160 SOCIAL SCIENTIST
bore a direct reference to the reproductive powers of women in ensuring the purity of the lineage.
The status ranking of kula was based primarily on ritual consideration and applied mainly to upper caste Hindus. Any loss of face particularly in the context of a marital alliance was marked as a blot on the prestige of kula4 Women were therefore reared and guarded strictly as the fear of losing the honour of one's kula constantly haunted upper caste Hindus. In the nineteenth century patriarchal norms evolved in Bengal in response to these wider social anxieties concerning the maintenance of the brahminical moral order in general and the social prestige of one's own kula or vamsa in particular.
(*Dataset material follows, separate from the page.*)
"distance_Å": 1.92, "stretching_constant_eV_per_Å2": 7.9}, {"to": "1 O", "distance_Å": 2.39, "stretching_constant_eV_per_Å2": -1.0}], "Zn's_neighbours_in_the_pure_crystal": [{"to": "1 O", "distance_Å": 1.97, "stretching_constant_eV_per_Å2": 5.4}, {"to": "3 O", "distance_Å": 2.0, "stretching_constant_eV_per_Å2": 4.7}, {"to": "1 O", "distance_Å": 2.52, "stretching_constant_eV_per_Å2": -0.7}], "principal_stiffnesses_against_moving_that_atom_alone_eV_per_Å2": {"Fe": [16.1, 17.2, 17.2], "Zn in the pure crystal": [10.0, 10.0, 10.7]}}}, "agreement": "At 300 K, 1e20 of these defects per cm³ lower the mean conductivity by 4.1% in r²SCAN, 4.2% in HSE06 and 3.9% in PBEsol. So the methods agree closely on the added resistivity, whose largest value is 1.02 times the smallest. Beside that of the Zn that it replaces, the guest's mean stiffness is 72% higher in r²SCAN, 77% higher in HSE06 and 65% higher in PBEsol. In every method the change of the bonds alone scatters more than that of mass. In every method no clear resonance was found.", "structure": {"host": {"cell_in_Å": {"r²SCAN": {"a": 3.317, "c": 25.809}, "HSE06": {"a": 3.313, "c": 25.837}, "PBEsol": {"a": 3.317, "c": 25.791}}, "sites_in_r²SCAN": [["Zn", "3a", 0.0, 0.0, -0.0004], ["In", "3a", 0.0, 0.0, 0.2153], ["Ga", "3a", 0.0, 0.0, 0.4313], ["O", "3a", 0.0, 0.0, 0.0973], ["O", "3a", 0.0, 0.0, 0.3548], ["O", "3a", 0.0, 0.0, 0.507], ["O", "3a", 0.0, 0.0, 0.9232]], "starting_structure": "a calculated one from the Materials Project"}, "the_guest's_place_in_r²SCAN_as_fractions_of_the_cell": [0.0, 0.0, 0.001], "nearby_atoms_in_r²SCAN_in_Å_from_the_guest_with_x_along_a_and_y_in_the_plane_of_a_and_b": [["Fe", 0.0, 0.0, 0.0], ["O", 0.0, 0.0, -1.92], ["O", -1.61, -0.93, 0.48], ["O", 0.0, 1.86, 0.48], ["O", 1.61, -0.93, 0.48], ["O", 0.0, 0.0, 2.38], ["Ga", -1.66, -0.96, 2.53], ["Ga", 0.0, 1.92, 2.53], ["Ga", 1.66, -0.96, 2.53], ["Zn", 1.67, -2.9, -0.05], ["Zn", 1.68, 2.89, -0.05], ["Zn", -1.68, 2.89, -0.05], ["Zn", 3.35, 0.01, -0.05], ["Zn", -3.35, 0.01, -0.05], ["Zn", -1.67, -2.9, -0.05]]}, "notes": {"on all the methods": ["These values are for this defect alone, spread at random, with no clusters or precipitates. The higher concentrations may be far more than the crystal can dissolve.", "A charged defect comes with free carriers or with other defects that balance its charge, and their own scattering is left out, as is any heat that carriers conduct. For a shallow dopant, the free carriers can scatter more than the dopant does.", "The charge's pull on the ions is included only within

Due to the entrenchment of colonial rule, the period also witnessed a shift in the political economy. This led to a general devaluation of women's work. The gradual cheapening of labour and the creation of a labour surplus in the agrarian sector forced marginal and peasant households to depend more and more on participation of women and children in the procurement of subsistence. Since they were paid a lower wage compared to that of an adult male the women's contribution to the household was progressively devalued.5
The rise in prices of agricultural commodities and the reduction in wages made it easier for the middle peasant and trader to adopt seclusion by foregoing women's visible labour whether in the family farm or in selling the production of male members of the family.6 Since freeing women from outside labour implied an ability to dispense with their contribution to household income, dissociation from manual labour distinguished the gentlewoman—the bhadramahila from the women of the labouring poor—the dasi.
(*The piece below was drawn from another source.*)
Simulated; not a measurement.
{"formula": "Mg5Pd3Ag", "space_group": "P6_3/mcm", "property": "optical response and colour of a metal", "method": {"name": "r²SCAN", "program": "dft", "known_error": "In our tests on 21 metals, its reflectance near 633 nm missed the measured one by 4 percentage points in the median, but by 19 to 28 in copper, TiN and AuAl₂, and in an earlier test by 38 in VN."}, "notes": ["The spectrum is that of independent particles, without local fields or spin–orbit coupling. The free electrons' damping isn't calculated, but taken as 0.1 eV. The transitions between bands are smeared by 0.1 eV, and their lifetimes, which would smooth peaks and dips, are left out.", "A reflectance is a flat surface's at normal incidence, and the colour is that of its mirror reflection in daylight. They and ε are means over polarisations. The film is free-standing and has that mean ε, and the sunlight is AM1.5G. The sphere is far smaller than the wavelength, and a value for a range is a mean over photon energy.", "The lowest plasmon is taken as the first energy at which ε₁ rises through zero with an ε₂ under 2, or under 5 if that zero is sharp. The strongest peak of energy loss can lie far higher."], "structure": {"cell": {"a": 7.962, "c": 5.599}, "sites": [["Mg", "4d", "1/3", "2/3", 0], ["Mg", "6g", 0.3022, 0, 0.25], ["Pd", "6g", 0.6326, 0, 0.25], ["Ag", "2b", 0, 0, 0]], "relaxed_in": "r²SCAN", "starting_structure": "a calculated one from the Alexandria database"}, "values": {"unscreened_plasma_energy_of_free_electrons_eV": 6.48, "least_unscreened_plasma_energy_over_polarisations_eV": 6.17, "polarisation_of_plasmon_and_onset": "none, as they are those of the mean ε", "lowest_plasmon_eV": 7.59, "interband_onset_eV": null, "reflectance_percent": {"450 nm": 55, "550 nm": 74, "633 nm": 82, "650 nm": 83}, "permittivity_at_633_nm": {"ε1": -14, "ε2": 6.4}, "interband_ε2": {"0.5 eV": 128, "0.75 eV": 44, "1 eV": 20, "1.25 eV": 10, "1.5 eV": 6.9, "2 eV": 5.6, "3 eV": 6.7, "5 eV": 3.3}, "plasmonic_quality_−ε1/ε2_at_633_nm": 2.2, "colour_CIELAB": {"L*": 89, "a*": 2, "b*": 16, "C*": 16}, "sunlight_absorbed_by_an_opaque_piece_percent": 19, "daylight_through_a_10_nm_film_percent": 47, "width_of_hyperbolic_range_eV": 0.0, "absorption_of_a_small_sphere_in_water_um2_per_um3": {"400 to 700 nm": 29, "700 to 1350 nm": 1.9}, "mean_interband_ε2_from_800_to_2500_nm": 32}, "ground_state": {"method": "r²SCAN", "program": "dft", "energy_above_hull_meV_per_atom": 63, "magnetic_order": "none"}, "notes_on_the_results": {"notes": ["The free electrons' plasma energy is 6.48 eV (6.6 across c and 6.2 along c). With the transitions between bands, the lowest plasmon lies at 7.59 eV, where the mean ε₁ rises through zero and ε₂, with the free electrons' part, is 1.8. By axis, the lowest plasmons are: 7.65 eV across c and 7.43 eV along c.", "Up to 8 eV, the mean ε₂ of the transitions between bands has a local peak of 7.2 at 2.8 eV. It is already over 1 at 0.3 eV, the lowest energy that is looked at, so no onset is given. A clear window, in which it stays under 1 just above the plasmon, is looked for only where the plasmon lies under 5 eV.", "At 633 nm, depending on the polarisation, it reflects 79% across c and 89% along c, a contrast of 10 points.", "The absorption of a small sphere of it in water has no strong, clear peak between 0.5 and 5 eV, but rises to 136 μm² per μm³ by 5 eV. The sphere's plasmon needs ε₁ near −3.5 and a small ε₂.", "From 7.43 eV to 7.64 eV, ε₁ is negative for one polarisation and positive for another. But to count as hyperbolic it has to be larger in size than ε₂ in both, and no such range is 0.05 eV wide. Within that stretch it comes nearest at 7.55 eV, where ε is −0.11 + 1.8i across c and 0.11 + 1.8i along c."]}, "run_times": {"this_property": ["r²SCAN single point with independent-particle optics (18 atoms, 288 k-points, 247 bands, k·p interpolation between the k-points): 5.0 min on 4 vCPUs (Intel Xeon)."]}}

For secluded women the work adopted followed the facilities of work space. Inside the house, separated by a courtyard upper caste Hindu women had a private space—the andarmahal, constructed in contrast to the man's outer domain of the bahir mahal or kachhari. Women's invisibility or the notion of purdah was now inseparably identified with social and moral status. While poor women's visible and manual work was stigmatised by association with lower status, the appropriation of an increasingly wider range of women's productive activity within the household fed an ideology of domesticity.7 The gender and class identity of the Bengali Hindu woman depended upon her nurturing activities as mother and wife within the home. These were codified through a number of moral tracts.8 While the gentle-woman was deified as grihalaxmi and kulabadhu, the deviant was marked as an outcast—alaxmi, asati and kulata (the latter also meaning the prostitute).